Mark Livingstone on Twitter: “Mortgage rates go up like a rocket, but come down like a parachute, no worry here, with low inventory and record appreciation there are those that will be taking out #mortgage loans #RealEstate”
Mortgage rates this week jumped to their highest level since 2011, signaling a shift from a period of ultra-cheap loans to a higher-rate environment that could slow home price appreciation and squeeze first-time buyers.
The average rate for a 30-year fixed-rate mortgage rose to 4.61% this week from 4.55% last week, according to data released by mortgage-finance giant Freddie Mac.
The jump this year reflects an abrupt departure from a long period of declining rates that began during the financial crisis. Rates bottomed out in late 2012 at 3.31% and clocked in at 3.99% as recently as January.

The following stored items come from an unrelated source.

Relaxed surfaces of TiAlSi (Cmcm)

Miller indices refer to the conventional cell with roughly a = 3.6 Å, b = 13.5 Å, c = 3.6 Å. A slab's termination, or an adsorbate's site, needn't be the most stable one. Unless it was free, the lattice is the bulk crystal's, which may come from another functional.

A (010) slab with H added as an adsorbate (Al8HSi8Ti8), relaxed in RPBE with the first 16 atoms held:
25
Lattice="3.6847 3.7639 0 -3.6847 3.7639 0 0 0 26.2307" pbc="T T F"
Si -2.764 3.764 6.192
Si 0.921 3.764 6.192
Ti -0.921 1.882 6.331
Ti -0.921 5.646 6.331
Al 0.921 1.882 8.494
Al -0.921 3.764 8.481
Al 2.764 3.764 8.481
Al 0.921 5.646 8.494
Ti -2.764 3.764 10.684
Ti 0.921 3.764 10.684
Si -0.921 1.882 10.958
Si -0.921 5.646 10.958
Si 0.921 1.882 12.772
Si 0.921 5.646 12.772
Ti -0.921 3.764 13.046
Ti 2.764 3.764 13.046
Al -0.921 1.894 15.216
Al -2.785 3.761 15.239
Al 0.943 3.761 15.239
Al -0.921 5.618 15.205
Ti 0.872 1.891 17.411
Si -0.921 3.848 17.419
Ti 0.97 5.654 17.411
Si 2.764 3.685 17.508
H -0.921 1.425 18.375

A (010) slab with H added as an adsorbate (Al8HSi8Ti8), relaxed in RPBE with the first 16 atoms held:
25
Lattice="3.6847 3.7639 0 -3.6847 3.7639 0 0 0 26.2307" pbc="T T F"
Si -2.764 3.764 6.192
Si 0.921 3.764 6.192
Ti -0.921 1.882 6.331
Ti -0.921 5.646 6.331
Al 0.921 1.882 8.494
Al -0.921 3.764 8.481
Al 2.764 3.764 8.481
Al 0.921 5.646 8.494
Ti -2.764 3.764 10.684
Ti 0.921 3.764 10.684
Si -0.921 1.882 10.958
Si -0.921 5.646 10.958
Si 0.921 1.882 12.772
Si 0.921 5.646 12.772
Ti -0.921 3.764 13.046
Ti 2.764 3.764 13.046
Al -0.925 1.882 15.212
Al -2.765 3.766 15.236
Al 0.92 3.762 15.236
Al -0.921 5.646 15.217
Ti 0.87 1.882 17.408
Ti 0.968 5.646 17.41
Si 2.761 3.692 17.46
Si -0.923 3.835 17.46
H -0.924 1.882 18.333

A (010) slab with H added as an adsorbate (Al8HSi8Ti8), relaxed in RPBE with the first 16 atoms held:
25
Lattice="3.6847 3.7639 0 -3.6847 3.7639 0 0 0 26.2307" pbc="T T F"
Si -2.764 3.764 6.192
Si 0.921 3.764 6.192
Ti -0.921 1.882 6.331
Ti -0.921 5.646 6.331
Al 0.921 1.882 8.494
Al -0.921 3.764 8.481
Al 2.764 3.764 8.481
Al 0.921 5.646 8.494
Ti -2.764 3.764 10.684
Ti 0.921 3.764 10.684
Si -0.921 1.882 10.958
Si -0.921 5.646 10.958
Si 0.921 1.882 12.772
Si 0.921 5.646 12.772
Ti -0.921 3.764 13.046
Ti 2.764 3.764 13.046
Al -0.908 1.866 15.205
Al -2.749 3.754 15.246
Al 0.931 3.764 15.22
Al -0.918 5.635 15.244
Ti 0.883 1.921 17.425
Si 2.741 3.797 17.449
Ti 0.933 5.64 17.363
Si -0.99 3.801 17.595
H -1.711 4.824 18.718

A (010) slab with H added as an adsorbate (Al8HSi8Ti8), relaxed in RPBE with the first 16 atoms held:
25
Lattice="3.6847 3.7639 0 -3.6847 3.7639 0 0 0 26.2307" pbc="T T F"
Si -2.764 3.764 6.192
Si 0.921 3.764 6.192
Ti -0.921 1.882 6.331
Ti -0.921 5.646 6.331
Al 0.921 1.882 8.494
Al -0.921 3.764 8.481
Al 2.764 3.764 8.481
Al 0.921 5.646 8.494
Ti -2.764 3.764 10.684
Ti 0.921 3.764 10.684
Si -0.921 1.882 10.958
Si -0.921 5.646 10.958
Si 0.921 1.882 12.772
Si 0.921 5.646 12.772
Ti -0.921 3.764 13.046
Ti 2.764 3.764 13.046
Al -0.923 1.882 15.249
Al -0.92 5.646 15.249
Al -2.764 3.758 15.261
Al 0.921 3.77 15.261
Ti 0.921 5.646 17.402
Ti 0.921 1.882 17.508
Si -0.921 3.764 17.566
Si 2.764 3.764 17.566
H 0.921 1.882 19.257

The spike this year has been faster than many economists predicted as a surging economy, the prospect of wage gains and a steep rise in prices for commodities such as lumber and gasoline stoke inflation worries.
“There’s been a regime shift in the way the market is thinking about rates. We’ve been waiting for the period [of higher rates] for a while and now it’s finally happening,” said Sam Khater, chief economist at Freddie Mac.
The concern among economists is that higher rates will prompt homeowners to keep their low-rate mortgages rather than trade up for better properties. As rates approach 5%, the risk of the phenomenon known as rate lock grows, economists said.